All of the data below should be returned exactly.

Dataset items:

- - - - -

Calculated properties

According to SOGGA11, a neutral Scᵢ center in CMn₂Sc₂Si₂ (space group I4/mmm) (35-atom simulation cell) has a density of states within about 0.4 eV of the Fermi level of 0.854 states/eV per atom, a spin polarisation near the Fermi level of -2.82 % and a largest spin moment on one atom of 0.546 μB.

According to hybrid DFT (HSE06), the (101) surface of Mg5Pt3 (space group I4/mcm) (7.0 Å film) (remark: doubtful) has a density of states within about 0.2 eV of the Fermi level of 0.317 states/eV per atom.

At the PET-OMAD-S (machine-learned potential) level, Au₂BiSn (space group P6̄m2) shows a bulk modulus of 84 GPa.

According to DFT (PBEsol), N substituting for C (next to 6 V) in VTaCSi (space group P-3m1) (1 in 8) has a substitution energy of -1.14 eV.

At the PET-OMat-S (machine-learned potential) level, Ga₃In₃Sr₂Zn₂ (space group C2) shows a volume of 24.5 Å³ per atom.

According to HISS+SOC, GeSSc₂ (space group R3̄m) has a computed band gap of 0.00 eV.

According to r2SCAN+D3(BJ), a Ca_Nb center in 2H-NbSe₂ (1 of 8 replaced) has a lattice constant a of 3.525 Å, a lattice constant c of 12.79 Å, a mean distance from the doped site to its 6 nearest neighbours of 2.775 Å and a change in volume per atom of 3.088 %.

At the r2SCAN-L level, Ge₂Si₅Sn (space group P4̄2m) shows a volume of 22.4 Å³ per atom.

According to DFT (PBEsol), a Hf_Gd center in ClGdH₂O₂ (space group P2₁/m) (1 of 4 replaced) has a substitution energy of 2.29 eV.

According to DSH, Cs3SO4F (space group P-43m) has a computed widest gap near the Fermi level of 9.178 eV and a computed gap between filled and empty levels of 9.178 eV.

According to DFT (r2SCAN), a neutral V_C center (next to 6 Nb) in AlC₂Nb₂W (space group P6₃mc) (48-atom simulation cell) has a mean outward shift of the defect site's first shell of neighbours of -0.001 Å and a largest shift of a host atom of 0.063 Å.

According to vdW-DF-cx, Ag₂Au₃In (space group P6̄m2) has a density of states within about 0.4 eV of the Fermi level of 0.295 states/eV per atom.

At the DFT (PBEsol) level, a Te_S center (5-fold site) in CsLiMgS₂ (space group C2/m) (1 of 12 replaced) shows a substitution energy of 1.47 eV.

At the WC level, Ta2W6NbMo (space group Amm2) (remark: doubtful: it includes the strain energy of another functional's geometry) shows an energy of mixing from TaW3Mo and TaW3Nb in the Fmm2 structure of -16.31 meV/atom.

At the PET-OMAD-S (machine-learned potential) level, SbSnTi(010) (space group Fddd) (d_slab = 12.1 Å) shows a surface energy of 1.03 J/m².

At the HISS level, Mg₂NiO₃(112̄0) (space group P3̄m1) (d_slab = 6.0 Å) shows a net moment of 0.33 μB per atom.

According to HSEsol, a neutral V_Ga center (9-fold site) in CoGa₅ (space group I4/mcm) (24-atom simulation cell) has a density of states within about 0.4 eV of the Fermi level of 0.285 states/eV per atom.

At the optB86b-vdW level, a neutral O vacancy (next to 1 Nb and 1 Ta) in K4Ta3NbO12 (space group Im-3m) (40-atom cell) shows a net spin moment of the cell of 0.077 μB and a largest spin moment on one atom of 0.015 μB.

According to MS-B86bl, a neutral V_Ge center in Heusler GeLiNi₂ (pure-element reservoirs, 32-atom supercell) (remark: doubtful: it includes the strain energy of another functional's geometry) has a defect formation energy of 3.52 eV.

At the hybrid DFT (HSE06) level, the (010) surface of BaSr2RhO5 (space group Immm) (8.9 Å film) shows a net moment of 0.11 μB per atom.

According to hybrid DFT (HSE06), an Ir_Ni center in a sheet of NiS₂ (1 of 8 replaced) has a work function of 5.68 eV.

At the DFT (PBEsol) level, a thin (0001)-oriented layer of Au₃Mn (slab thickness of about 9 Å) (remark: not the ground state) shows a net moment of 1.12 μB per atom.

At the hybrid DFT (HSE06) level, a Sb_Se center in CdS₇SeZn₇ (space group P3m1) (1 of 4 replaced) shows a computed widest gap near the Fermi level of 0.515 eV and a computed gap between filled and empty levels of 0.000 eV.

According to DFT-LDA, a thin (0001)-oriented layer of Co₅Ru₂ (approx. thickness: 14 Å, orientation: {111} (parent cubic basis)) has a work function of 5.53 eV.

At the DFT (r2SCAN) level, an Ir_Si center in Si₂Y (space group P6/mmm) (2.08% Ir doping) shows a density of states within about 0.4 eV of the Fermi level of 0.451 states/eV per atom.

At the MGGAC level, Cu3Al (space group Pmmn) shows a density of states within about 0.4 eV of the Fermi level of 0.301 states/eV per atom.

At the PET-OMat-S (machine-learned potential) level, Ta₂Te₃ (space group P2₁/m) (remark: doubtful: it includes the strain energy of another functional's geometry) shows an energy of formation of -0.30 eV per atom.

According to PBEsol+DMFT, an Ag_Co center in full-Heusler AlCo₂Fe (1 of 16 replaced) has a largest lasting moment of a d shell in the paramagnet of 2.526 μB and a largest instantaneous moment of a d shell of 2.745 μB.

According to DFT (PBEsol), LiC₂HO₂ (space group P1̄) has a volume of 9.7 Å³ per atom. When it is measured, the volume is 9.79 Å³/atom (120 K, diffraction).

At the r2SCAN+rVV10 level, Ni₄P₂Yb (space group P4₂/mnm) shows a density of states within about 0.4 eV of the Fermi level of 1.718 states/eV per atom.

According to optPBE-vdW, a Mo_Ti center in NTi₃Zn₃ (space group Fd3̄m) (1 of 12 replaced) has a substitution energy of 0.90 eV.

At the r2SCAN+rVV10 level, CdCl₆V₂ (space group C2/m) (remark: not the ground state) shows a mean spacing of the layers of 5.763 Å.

- - - - -

Response to the task:
Calculated properties

According to SOGGA11, a neutral Scᵢ center in CMn₂Sc₂Si₂ (space group I4/mmm) (35-atom simulation cell) has a density of states within about 0.4 eV of the Fermi level of 0.854 states/eV per atom, a spin polarisation near the Fermi level of -2.82 % and a largest spin moment on one atom of 0.546 μB.

According to hybrid DFT (HSE06), the (101) surface of Mg5Pt3 (space group I4/mcm) (7.0 Å film) (remark: doubtful) has a density of states within about 0.2 eV of the Fermi level of 0.317 states/eV per atom.

At the PET-OMAD-S (machine-learned potential) level, Au₂BiSn (space group P6̄m2) shows a bulk modulus of 84 GPa.

According to DFT (PBEsol), N substituting for C (next to 6 V) in VTaCSi (space group P-3m1) (1 in 8) has a substitution energy of -1.14 eV.

At the PET-OMat-S (machine-learned potential) level, Ga₃In₃Sr₂Zn₂ (space group C2) shows a volume of 24.5 Å³ per atom.

According to HISS+SOC, GeSSc₂ (space group R3̄m) has a computed band gap of 0.00 eV.

According to r2SCAN+D3(BJ), a Ca_Nb center in 2H-NbSe₂ (1 of 8 replaced) has a lattice constant a of 3.525 Å, a lattice constant c of 12.79 Å, a mean distance from the doped site to its 6 nearest neighbours of 2.775 Å and a change in volume per atom of 3.088 %.

At the r2SCAN-L level, Ge₂Si₅Sn (space group P4̄2m) shows a volume of 22.4 Å³ per atom.

According to DFT (PBEsol), a Hf_Gd center in ClGdH₂O₂ (space group P2₁/m) (1 of 4 replaced) has a substitution energy of 2.29 eV.

According to DSH, Cs3SO4F (space group P-43m) has a computed widest gap near the Fermi level of 9.178 eV and a computed gap between filled and empty levels of 9.178 eV.

According to DFT (r2SCAN), a neutral V_C center (next to 6 Nb) in AlC₂Nb₂W (space group P6₃mc) (48-atom simulation cell) has a mean outward shift of the defect site's first shell of neighbours of -0.001 Å and a largest shift of a host atom of 0.063 Å.

According to vdW-DF-cx, Ag₂Au₃In (space group P6̄m2) has a density of states within about 0.4 eV of the Fermi level of 0.295 states/eV per atom.

At the DFT (PBEsol) level, a Te_S center (5-fold site) in CsLiMgS₂ (space group C2/m) (1 of 12 replaced) shows a substitution energy of 1.47 eV.

At the WC level, Ta2W6NbMo (space group Amm2) (remark: doubtful: it includes the strain energy of another functional's geometry) shows an energy of mixing from TaW3Mo and TaW3Nb in the Fmm2 structure of -16.31 meV/atom.

At the PET-OMAD-S (machine-learned potential) level, SbSnTi(010) (space group Fddd) (d_slab = 12.1 Å) shows a surface energy of 1.03 J/m².

At the HISS level, Mg₂NiO₃(112̄0) (space group P3̄m1) (d_slab = 6.0 Å) shows a net moment of 0.33 μB per atom.

According to HSEsol, a neutral V_Ga center (9-fold site) in CoGa₅ (space group I4/mcm) (24-atom simulation cell) has a density of states within about 0.4 eV of the Fermi level of 0.285 states/eV per atom.

At the optB86b-vdW level, a neutral O vacancy (next to 1 Nb and 1 Ta) in K4Ta3NbO12 (space group Im-3m) (40-atom cell) shows a net spin moment of the cell of 0.077 μB and a largest spin moment on one atom of 0.015 μB.

According to MS-B86bl, a neutral V_Ge center in Heusler GeLiNi₂ (pure-element reservoirs, 32-atom supercell) (remark: doubtful: it includes the strain energy of another functional's geometry) has a defect formation energy of 3.52 eV.

At the hybrid DFT (HSE06) level, the (010) surface of BaSr2RhO5 (space group Immm) (8.9 Å film) shows a net moment of 0.11 μB per atom.

According to hybrid DFT (HSE06), an Ir_Ni center in a sheet of NiS₂ (1 of 8 replaced) has a work function of 5.68 eV.

At the DFT (PBEsol) level, a thin (0001)-oriented layer of Au₃Mn (slab thickness of about 9 Å) (remark: not the ground state) shows a net moment of 1.12 μB per atom.

At the hybrid DFT (HSE06) level, a Sb_Se center in CdS₇SeZn₇ (space group P3m1) (1 of 4 replaced) shows a computed widest gap near the Fermi level of 0.515 eV and a computed gap between filled and empty levels of 0.000 eV.

According to DFT-LDA, a thin (0001)-oriented layer of Co₅Ru₂ (approx. thickness: 14 Å, orientation: {111} (parent cubic basis)) has a work function of 5.53 eV.

At the DFT (r2SCAN) level, an Ir_Si center in Si₂Y (space group P6/mmm) (2.08% Ir doping) shows a density of states within about 0.4 eV of the Fermi level of 0.451 states/eV per atom.

At the MGGAC level, Cu3Al (space group Pmmn) shows a density of states within about 0.4 eV of the Fermi level of 0.301 states/eV per atom.

At the PET-OMat-S (machine-learned potential) level, Ta₂Te₃ (space group P2₁/m) (remark: doubtful: it includes the strain energy of another functional's geometry) shows an energy of formation of -0.30 eV per atom.

According to PBEsol+DMFT, an Ag_Co center in full-Heusler AlCo₂Fe (1 of 16 replaced) has a largest lasting moment of a d shell in the paramagnet of 2.526 μB and a largest instantaneous moment of a d shell of 2.745 μB.

According to DFT (PBEsol), LiC₂HO₂ (space group P1̄) has a volume of 9.7 Å³ per atom. When it is measured, the volume is 9.79 Å³/atom (120 K, diffraction).

At the r2SCAN+rVV10 level, Ni₄P₂Yb (space group P4₂/mnm) shows a density of states within about 0.4 eV of the Fermi level of 1.718 states/eV per atom.

According to optPBE-vdW, a Mo_Ti center in NTi₃Zn₃ (space group Fd3̄m) (1 of 12 replaced) has a substitution energy of 0.90 eV.

At the r2SCAN+rVV10 level, CdCl₆V₂ (space group C2/m) (remark: not the ground state) shows a mean spacing of the layers of 5.763 Å.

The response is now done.